Now give to each child a square, and tell them to fold it so as to make two equal triangles; then to unfold it, and fold it into two equal oblongs. Unfold it again, and there will be seen, beside the triangles, two other figures, which are neither squares, oblongs, or triangles, but a four-sided figure of which no two sides are equal, and only two sides are parallel, with two right angles, one obtuse and one acute angle. Let all this be brought out of the children by questions. As there is no common name for this figure, name it trapezoid at once. Then let them fold the paper to make two parallelograms at right angles with the first two, and they will have two equal squares, and four equal isosceles triangles, which are equal to the two squares. Now fold the paper into two triangles, and you will have eight triangles meeting in the centre by their vertices, all of which are right-angled and equal-legged. Ask them if they are equal-sided? so as to keep them very clear of confounding the isosceles with the equilateral, but use the English terms as often as the Latin and Greek, for the vernacular keeps the mind awake, while the foreign technical puts it into a passiveness more or less sleepy. Then give all the children octagons, and bring out from them its description by sides and angles; and then fold it so as to make eight isosceles triangles.
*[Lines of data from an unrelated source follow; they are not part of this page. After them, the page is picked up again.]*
Properties predicted by machine learning for real and hypothetical materials (not simulated directly)

* Ti₄W (No. 87): ML-r2SCAN meta-GGA hydrostatic bulk modulus 132 GPa
* Ba₂ZnBi₂ (No. 72): ML-r2SCAN meta-GGA hydrostatic bulk modulus 32 GPa
* Y5AuZn4 (P4/mmm): ML-r2SCAN meta-GGA hydrostatic bulk modulus 70 GPa
* Sc₂RuMg₃ (No. 194): ML-r2SCAN meta-GGA hydrostatic bulk modulus 66 GPa
* MnPd₄Al₅ (No. 123): ML-r2SCAN meta-GGA hydrostatic bulk modulus 145 GPa
* BaAgScSe2Te (Cmcm): ML-r2SCAN meta-GGA hydrostatic bulk modulus 44 GPa
* PdSi₂ (No. 64): ML-r2SCAN meta-GGA hydrostatic bulk modulus 142 GPa
* CaCo₄Sb₁₂ (No. 204): ML-r2SCAN meta-GGA hydrostatic bulk modulus 86 GPa
* YAuAl (C2/c): ML-r2SCAN meta-GGA hydrostatic bulk modulus 98 GPa
* ScBiRhAg (No. 216): ML-r2SCAN meta-GGA hydrostatic bulk modulus 111 GPa
* La₆VTe₂ (No. 189): ML-r2SCAN meta-GGA hydrostatic bulk modulus 42 GPa
* BaFeMg₃ (No. 107): ML-r2SCAN meta-GGA hydrostatic bulk modulus 30 GPa
* Fe₆PtP₄ (No. 187): ML-r2SCAN meta-GGA hydrostatic bulk modulus 135 GPa
* BaFe₃Si₂ (No. 194): ML-r2SCAN meta-GGA hydrostatic bulk modulus 83 GPa
* MgSrW2O8 (P1): ML-r2SCAN+U hydrostatic bulk modulus 69 GPa
* SrCa₃Mg₄Zn₂Ru (No. 107): ML-r2SCAN meta-GGA hydrostatic bulk modulus 35 GPa
* Sc2Co2Si3 (Cmce): ML-r2SCAN meta-GGA hydrostatic bulk modulus 150 GPa
* Li2MoO4 (Pnma): ML-r2SCAN meta-GGA hydrostatic bulk modulus 44 GPa
* LiSb (No. 14): ML-r2SCAN+rVV10 hydrostatic bulk modulus 31 GPa
* YbV₃In₁₁Co (No. 139): ML-r2SCAN meta-GGA hydrostatic bulk modulus 68 GPa
* Ni3Ru2Zn (P4/mmm): ML-r2SCAN meta-GGA hydrostatic bulk modulus 230 GPa
* ZrTaAg₆ (No. 123): ML-r2SCAN meta-GGA hydrostatic bulk modulus 121 GPa
* Zr3IrNi2Mg3 (P-62m): ML-r2SCAN meta-GGA hydrostatic bulk modulus 113 GPa
* ZrAlZn (No. 107): ML-r2SCAN meta-GGA hydrostatic bulk modulus 112 GPa
* HfSi₃ (No. 221): ML-r2SCAN+rVV10 hydrostatic bulk modulus 131 GPa
* C₃H₁₀CdF₂O₂S (No. 33): ML-r2SCAN+rVV10 hydrostatic bulk modulus 18 GPa
* Ca4Pd4O11 (Pm): ML-r2SCAN meta-GGA hydrostatic bulk modulus 147 GPa
* CaVF₅ (No. 14): ML-r2SCAN+U hydrostatic bulk modulus 58 GPa
* Na₂CoTe₂ (No. 72): ML-r2SCAN meta-GGA hydrostatic bulk modulus 25 GPa
* VZnGa₂Fe₂Bi₄ (No. 123): ML-r2SCAN meta-GGA hydrostatic bulk modulus 52 GPa
* La₂AgZn₄Ge₃ (No. 115): ML-r2SCAN meta-GGA hydrostatic bulk modulus 82 GPa
* Bi₃VO₇ (No. 2): ML-r2SCAN meta-GGA hydrostatic bulk modulus 39 GPa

Another thing that can be taught by paper-folding is to divide polygons, regular or irregular, into triangles, and thus let them learn that every polygon contains as many triangles as it has sides, less two.
Proportions can also be taught by letting them cut off triangles, similar in shape to the wholes, by creases parallel to the base. Grund's "Plane Geometry" will help a teacher to lessons on proportion, and can be almost wholly taught by this paper-folding. Also Professor Davies's "Descriptive Geometry," and Hay's "Symmetrical Drawing."
Of course it will take a teacher who is familiar with geometry to do all that may be done by this amusement, to habituate the mind to consider and compare forms, and their relations to each other. Exercises on folding circles can be added. It would take a volume to exhaust the subject. Enough has been said to give an idea to a capable teacher. Care must be taken that the consideration should be always of concrete not of abstract forms. Mr. Hill says his "First Lessons in Geometry" were the amusements of his son of five years old. Pascal and Professor Pierce found out such amusements for themselves, which had the high end of preparing them for their great attainments in logical geometry.
Sometimes surprising applications of Geometry, thus practically appreciated, will be made by very small people. A boy of eight years of age, with whom I read over Mr. Hill's "Geometry for Beginners" for his amusement, in two months after invented a self-moving carriage for his sister's dolly, that would give it a ride of ten feet! A neighboring carpenter made it from his drafted model.
CHAPTER X.
READING.
This art should be taught simultaneously with writing, or, more properly, printing; and I should certainly advise that it do not come till children are hard upon seven years old, if they have entered the Kindergarten at three. For it properly belongs to the second stage of education, after the Kindergarten exercises on the blocks, sticks, peas, &c., are entirely exhausted; and the children have become very expert in sewing, weaving, pricking, and drawing. They will then have received a certain cultivation of intellect which will make it possible to teach Reading on a philosophical method, which will make the acquisition a real cultivation of mind, instead of the distraction it now is to those whose vernacular is English, the pot pourri of languages, and whose orthography should be called Kakography, it is so lawless.